Kung fu is like porn
Saturday, August 18, 2007
I can't say I've ever been a big fan of the martial arts genre, particularly the Hong Kong films. Much like Godzilla, they have production values and an attitude all their own that can be a little off-putting to those not in on the joke. I've seen some Hong Kong films — yes, even Crouching Tiger, Hidden Dragon — so I don't want anyone to think I'm dismissing them out of hand. Not at all.
As a matter of fact, I've rather enjoyed Hollywood films by the likes of John Woo, Jet Li and Chow Yun Fat, so I'd like to say I have a healthy respect for martial arts films. And it goes without saying that films like The Matrix take the best of Hong Kong and wrap it in the best of Hollywood. Sheer delight.
Still, martial arts films aren't something I'm intimately familiar with. And maybe that's why I enjoyed Kung Fu Hustle so much.

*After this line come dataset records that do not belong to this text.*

Within DFT-LDA, rutile TiO<sub>2</sub> ((001) film strained 25% of the way to the lattice of IrO2, space group P42/mnm, the ideal rutile cell's axes a ≤ b) (remark: not checked against measurements) is found to have a lattice constant a of 4.524 Å, a lattice constant b of 4.524 Å, a lattice constant c of 2.931 Å and a volume per formula unit of 29.99 Å³.
The Ce<sub>Si</sub> defect in alpha-quartz SiO<sub>2</sub> [P3<sub>2</sub>21] was studied in DD-RSH-CAM (remark: a further charge may be stable; not checked against measurements), where its lowest stable charge equals -3 e.
Hydrogen atoms randomly occupying carbon lattice sites in WC [P-6m2] (5.9 per 100 lattice sites, or 12% of the C sites) was studied in r²SCAN on PBEsol geometries, where its rough share of the projected density of states at the Fermi level (on W) equals 94 %, its rough share of the projected density of states at the Fermi level (on C) equals 5 % and its rough share of the projected density of states at the Fermi level (on H) equals 0.0 %.
conversion of the ring species cyclo[CH(CH<sub>3</sub>)CH<sub>2</sub>CH<sub>2</sub>CH<sub>2</sub>CH<sub>2</sub>]* to cyclo[C(CH<sub>3</sub>)CH<sub>2</sub>CH<sub>2</sub>CH<sub>2</sub>CH<sub>2</sub>]* with release of H* onto Ir(211) was studied in RPBE//rev-vdW-DF2, where its energy of the transition state relative to the gas-phase reactant equals 0.97 eV.
A C atom (in C7H11HfN; bonded to 3 H and N; one of 2 alike) of the adsorbed product of the step O-H* + O-Hf(C5H5)(NMe2)2* → (O)2Hf(C5H5)(NMe2)* + HNMe2 (earlier: HfCp(NMe2)3 binds at O-H and loses NMe2 as HNMe2) on hydroxylated monoclinic HfO2(-111), with 2.3 terminal OH and 2.3 bridging OH per nm² (coverage 0.76 per nm²) was studied in HSE06 ΔSCF on r²SCAN+rVV10 geometries (remark: not checked against measurements; the product may have lower forms), where its core-level C 1s binding-energy shift (relative to C bonded to 3 H and N in gaseous HfCp(NMe2)3) equals -0.36 eV.
adsorbed SiCl<sub>4</sub> on hydroxylated anatase-TiO<sub>2</sub>(001), 4.7 terminal OH/nm² (coverage 0.78 per nm², intact) was studied in r²SCAN+rVV10 (remark: not checked against measurements; the real surface's reconstruction is left out), where its adsorption energy (negative if bound) equals -0.75 eV.
Within rev-vdW-DF2, SiFI₃(ads) → SiI₃(ads) + F(ads) on Si-terminated IrSi(011) (axes b < a < c) (remark: this method missed its lab check; the path may rise further; only an estimate, as no saddle converged) is found to have an activation barrier from the adsorbed reactant of 0.14 eV and an energy of the transition state relative to the gas-phase reactant of -0.69 eV.
One Ar atom in amorphous SiOₓ with x = 1.75 (modelled as Si40O70) (at one cell's bottleneck, in a ring of 7 Si and 6 O atoms, centred 2.44 Å from the nearest atom of the undisturbed glass, closest contact Ar to O 2.71 Å, at the transition state) was studied in r²SCAN+rVV10 (remark: the glass is a bond-switching model), where its Bader charge of Ar equals -0.01 e, its largest displacement of an atom of the glass equals 0.28 Å and its strain energy of the glass equals 0.21 eV.
Within DFT (PBEsol), the band of the bend of SiH bonded to B and two Si (mixed with the rock of BH2 bonded to two Si; the higher in wavenumber of 2 such; one mode per cell) at the reacting site after the step BH3(g) + H* → BH2* + H2(g) (at a surface Si atom) on H-covered Si(001)-2×1 (2.4 nm² cell) (remark: not checked against measurements; the product may have lower forms; rough, from few k-points) is found to have an infrared intensity (per cell, summed over both in-plane directions) of 740 km/mol.
Within r²SCAN+rVV10, the reaction Cl* + H* → HCl(g) (recombinative desorption) at the two atoms of one dimer (Si-Cl and Si-H) on H-terminated Si(001)-(2×1) apart from the reaction site, with one Sb atom in the nearest equivalent top-layer site not bonded to the reaction site (no H on Sb, 2.36 nm² cell) (remark: not checked against measurements) is found to have a reaction energy (to the separated products) of 3.07 eV, a reaction energy (to the adsorbed products, before desorption) of 2.77 eV and a desorption energy of the gaseous product of 0.31 eV.
the aqueous cleavage of the Si-N bond of Si(OH)3-NHCH3 (a cluster model of SiCN) by acid hydrolysis with H3O⁺ (3 further explicit waters, etchant at 1 mol/L, associative path) was studied in r²SCAN-D4/SMD//B3LYP-D4 (remark: this method missed its lab check; the change with temperature is unreliable; ωB97M-V's Si-N barriers are far below those from measured etch rates), where its log10 of the Eyring rate per bond in s⁻¹ (80 °C, 1 mol/L of etchant) equals 8.3 and its log10 of the Eyring rate per bond in s⁻¹ (160 °C, 1 mol/L of etchant) equals 9.0.
Within DFT (r2SCAN), a Zn atom (bonded to 3 O; 2.83 Å from the defect) at an O vacancy (charge +2; the missing O was bonded to 1 In and 2 Zn; nearest metals In at 2.3 Å, Zn at 2.5 Å, Zn at 2.8 Å, Ga at 3.2 Å and Ga at 3.4 Å) in underdense amorphous InGaZnO<sub>4</sub> of density 4.75 g/cm³ (remark: such values missed their lab check; a learned potential made the glass; the sign means little, as η is near 1) is found to have a quadrupole coupling C_Q of ⁶⁷Zn of 44.9 MHz and a field-gradient asymmetry η of 0.93.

First, let me say, I haven't seen all of this. It was on cable tonight and I caught it about twenty minutes in. It was obviously a dubbed "foreign film" with rapid speech, like the Hong Kong films I remember as a kid. And now I can't remember why I even bothered to leave it on. While I knew there'd be some action somewhere along the line, the point at which I tuned in was strictly dialog (plus, the TV was too low to actually hear that dialog). But for whatever reason, I left it on. And even more surprising, this thing turned out to be a comedy! Didn't see that one coming.

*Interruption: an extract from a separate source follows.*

We ran PBEsol+SOC on RuAu (space group Fddd) and found that its calculated Eg is 0.00 eV.
We ran DFT-HSE06 on hexagonal V4InGaC2 (vanadium indium gallium carbide) (space group P-6m2, No. 187) and found that its calculated Eg is 0.00 eV.
We ran DFT-HSE06 on tetragonal Na2TiWN4 (sodium titanium tungsten nitride) (space group I-4, No. 82) and found that its calculated Eg is 3.55 eV.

In fact, I was probably an hour into it before I realized it was supposed to be funny. Here I was thinking this was another cheesy low-budget kung fu movie with nothing going for it until a fight breaks out and the flying kicks and fake blood come in. At one point (when I still thought it was supposed to be a "serious" film) I mused to myself, "Heh, at least the fights'll be like The Matrix." Ironically, there's a Matrix spoof in there.

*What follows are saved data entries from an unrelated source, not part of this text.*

1. KAt (space group Fm-3m), neutral K vacancy, 32-atom cell: hybrid DFT (HSE06) computed widest gap near the Fermi level 3.732 eV, net spin moment of the cell 1 μB, largest spin moment on one atom 0.088 μB
2. rhombohedral potassium niobate, Cs-on-K substitution (Cs$_{K}$), 1 in 9: hybrid DFT (HSE06) computed widest gap near the Fermi level 3.624 eV, computed gap between filled and empty levels 3.624 eV
3. BiInO$_4$ (space group P2/c): LAK (remark: doubtful) computed widest gap near the Fermi level 1.567 eV
4. CrLaP$_2$O$_8$ (space group P$\bar{3}$): optB88-vdW computed widest gap near the Fermi level 2.386 eV, computed gap between filled and empty levels 2.386 eV
5. TlKRb$_2$Br$_4$ (space group P2/m), neutral missing Rb atom (v$_{Rb}$) (site 2 of 2), 32-atom cell: hybrid DFT (HSE06) computed widest gap near the Fermi level 4.330 eV, net spin moment of the cell 1 μB, largest spin moment on one atom 0.060 μB
6. MgCd2Zn5O8 (space group Pm): DD-r2SCANH computed widest gap near the Fermi level 2.452 eV, computed gap between filled and empty levels 2.452 eV
7. Y$_4$Ba$_3$O$_9$ (space group R3), Ce-on-Y substitution (Ce$_{Y}$) (site 3 of 4), 1 in 8: hybrid DFT (HSE06) computed widest gap near the Fermi level 2.833 eV, computed gap between filled and empty levels 1.877 eV, net spin moment of the cell 1 μB, largest spin moment on one atom 0.879 μB; vs experiment: undoped Y4Ba3O9 (R3): band gap = 5.59 eV (powder, diffuse reflectance)
8. CuKS (space group Pnma): DFT (LDA) computed widest gap near the Fermi level 1.842 eV, computed gap between filled and empty levels 1.842 eV
9. AlSiCN (space group P3m1), Sn-on-Si substitution (Sn$_{Si}$), 1 in 18: M06-SX computed widest gap near the Fermi level 4.386 eV, computed gap between filled and empty levels 4.386 eV
10. ordered ZnS$_{0.25}$Se$_{0.75}$ (space group P3m1), neutral Zn on the S site (Zn$_{S}$), 32-atom cell: v2-sregTM computed widest gap near the Fermi level 0.859 eV, computed gap between filled and empty levels 0.000 eV
11. FeSO$_4$F (space group C2/c), Cd-on-Fe substitution (Cd$_{Fe}$), 1 in 4: r2SCAN+rVV10 (remark: not the ground state) computed widest gap near the Fermi level 1.358 eV, computed gap between filled and empty levels 0.000 eV
12. Ga6P4SbAs (space group C222): GLLB-SC computed widest gap near the Fermi level 1.425 eV, computed gap between filled and empty levels 1.425 eV
13. VLiN$_2$ (space group I$\bar{4}$2d), Zn-on-Li substitution (Zn$_{Li}$), 1 in 8: r2SCAN+D3(BJ)-ATM computed widest gap near the Fermi level 1.567 eV, computed gap between filled and empty levels 0.000 eV
14. Cr$_2$Ba$_3$S$_6$ (space group R$\bar{3}$c): DFT (r2SCAN) (remark: not the ground state) computed widest gap near the Fermi level 1.223 eV, computed gap between filled and empty levels 1.223 eV
15. TaLaBa$_2$O$_6$ (space group R$\bar{3}$), Mn-on-Ta substitution (Mn$_{Ta}$), 1 in 4: DD-RSH-CAM computed widest gap near the Fermi level 3.293 eV, computed gap between filled and empty levels 0.000 eV, net spin moment of the cell 2 μB, largest spin moment on one atom 3.333 μB
16. wolframite nickel tungstate, Sb-on-W substitution (Sb$_{W}$), 1 in 4: CAM-B3LYP (remark: not the ground state; doubtful) computed widest gap near the Fermi level 4.445 eV; vs experiment: NiWO4 (P2/c): optical gap = 3.0 eV (from a Tauc plot that assumes an indirect gap, at room temperature, by optical absorption, on a platelet of compacted powder)
17. CdBeSSe (space group P3m1), neutral missing Cd atom (v$_{Cd}$), 36-atom cell: DFT (r2SCAN) computed widest gap near the Fermi level 1.668 eV, computed gap between filled and empty levels 0.000 eV
18. Cd$_3$BeS$_4$ (space group I$\bar{4}$2m): PBEsol+D3(BJ) computed widest gap near the Fermi level 1.565 eV, computed gap between filled and empty levels 1.565 eV
19. Sn$_4$ZrS$_4$Se$_6$ (space group P3m1): r2SCAN+D3(BJ)-ATM computed widest gap near the Fermi level 0.789 eV, computed gap between filled and empty levels 0.789 eV
20. RhYH$_6$ (space group R$\bar{3}$m): DFT (LDA) computed widest gap near the Fermi level 0.820 eV, computed gap between filled and empty levels 0.820 eV
21. SnSi$_5$C$_6$ (space group Pmm2): N12 computed widest gap near the Fermi level 0.900 eV, computed gap between filled and empty levels 0.900 eV
22. Al2Se2Te (space group I41md), As substituting for Se, 1 in 16: DFT (r2SCAN) computed widest gap near the Fermi level 1.999 eV, computed gap between filled and empty levels 0.666 eV
23. ordered Cd$_{0.5}$Zn$_{0.5}$Se$_{0.5}$Te$_{0.5}$ (space group I2$_1$2$_1$2$_1$), Hg-on-Zn substitution (Hg$_{Zn}$), 1 in 8: HISS+SOC computed widest gap near the Fermi level 1.534 eV, computed gap between filled and empty levels 1.534 eV
24. MnTeMoO$_6$, neutral missing Mo atom (v$_{Mo}$) in a sheet, 36-atom cell: hybrid DFT (HSE06) computed widest gap near the Fermi level 2.268 eV, computed gap between filled and empty levels 2.268 eV, net spin moment of the cell 20 μB, largest spin moment on one atom 4.385 μB
25. Bi2SbGaTe6, sheet: optPBE-vdW (remark: doubtful: the cells may differ in a second way, such as a distortion that only some of them made, so their differences needn't come from the stated change) computed widest gap near the Fermi level 0.237 eV
26. ordered GaP$_{0.75}$As$_{0.25}$ (space group Cc): MS-B86bl computed widest gap near the Fermi level 1.411 eV, computed gap between filled and empty levels 1.411 eV; vs experiment: GaP0.75As0.25 (alloy, F-43m): band gap = 2.12 eV (300 K, indirect, single-crystal epitaxial film, optical measurement)
27. Sr$_4$SbBr$_5$ (space group C2/m), neutral missing Sr atom (v$_{Sr}$) (next to 4 Br and 2 Sb), 30-atom cell: PBEsol+D3(BJ) (remark: doubtful) computed widest gap near the Fermi level 1.011 eV
28. InSc$_5$YN$_7$ (space group Cm), neutral missing N atom (v$_{N}$) (site 7 of 7), 28-atom cell: HLE17 computed widest gap near the Fermi level 1.239 eV, computed gap between filled and empty levels 0.000 eV
29. Sn$_3$S$_5$Se, P-on-S substitution (P$_{S}$) (site 2 of 2) in a sheet, 1 in 20: hybrid DFT (HSE06) (remark: doubtful: differences from other cells or methods may come from unequal k-meshes, smearings or other settings) computed widest gap near the Fermi level 1.304 eV, computed gap between filled and empty levels 0.464 eV
30. ordered In$_{0.5}$Al$_{0.5}$P (space group Pm), Se-on-P substitution (Se$_{P}$) (site 1 of 6), 1 in 12: PBEsol+D3 computed widest gap near the Fermi level 1.161 eV, computed gap between filled and empty levels 0.000 eV; vs experiment: In0.5Al0.5P (alloy, F-43m): smallest direct gap = 2.61 eV (film, 6e+17 carriers per cm³, p-type cladding layer in laser structure, photoreflectance)
31. ordered In$_{0.6}$Ga$_{0.4}$As$_{0.4}$Sb$_{0.6}$ (space group R3m), N-on-As substitution (N$_{As}$) (next to 4 In), 1 in 8: PBE0-1/3+SOC computed widest gap near the Fermi level 0.740 eV, computed gap between filled and empty levels 0.740 eV
32. LaK$_3$F$_6$ (space group C2/m): DD-RSH-CAM computed widest gap near the Fermi level 12.41 eV, computed gap between filled and empty levels 12.41 eV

The point of this is that this turned out to be a terrific film. Once I realized the bad action and sight gags were intentional, I had a blast. I'm looking forward to watching this one again, and I heartily recommend it to anyone. Kung Pow this is not.
Oh, and why is kung fu like porn? There's one-on-one, then two-on-one, then a group scene. And in the end, it's a guilty pleasure.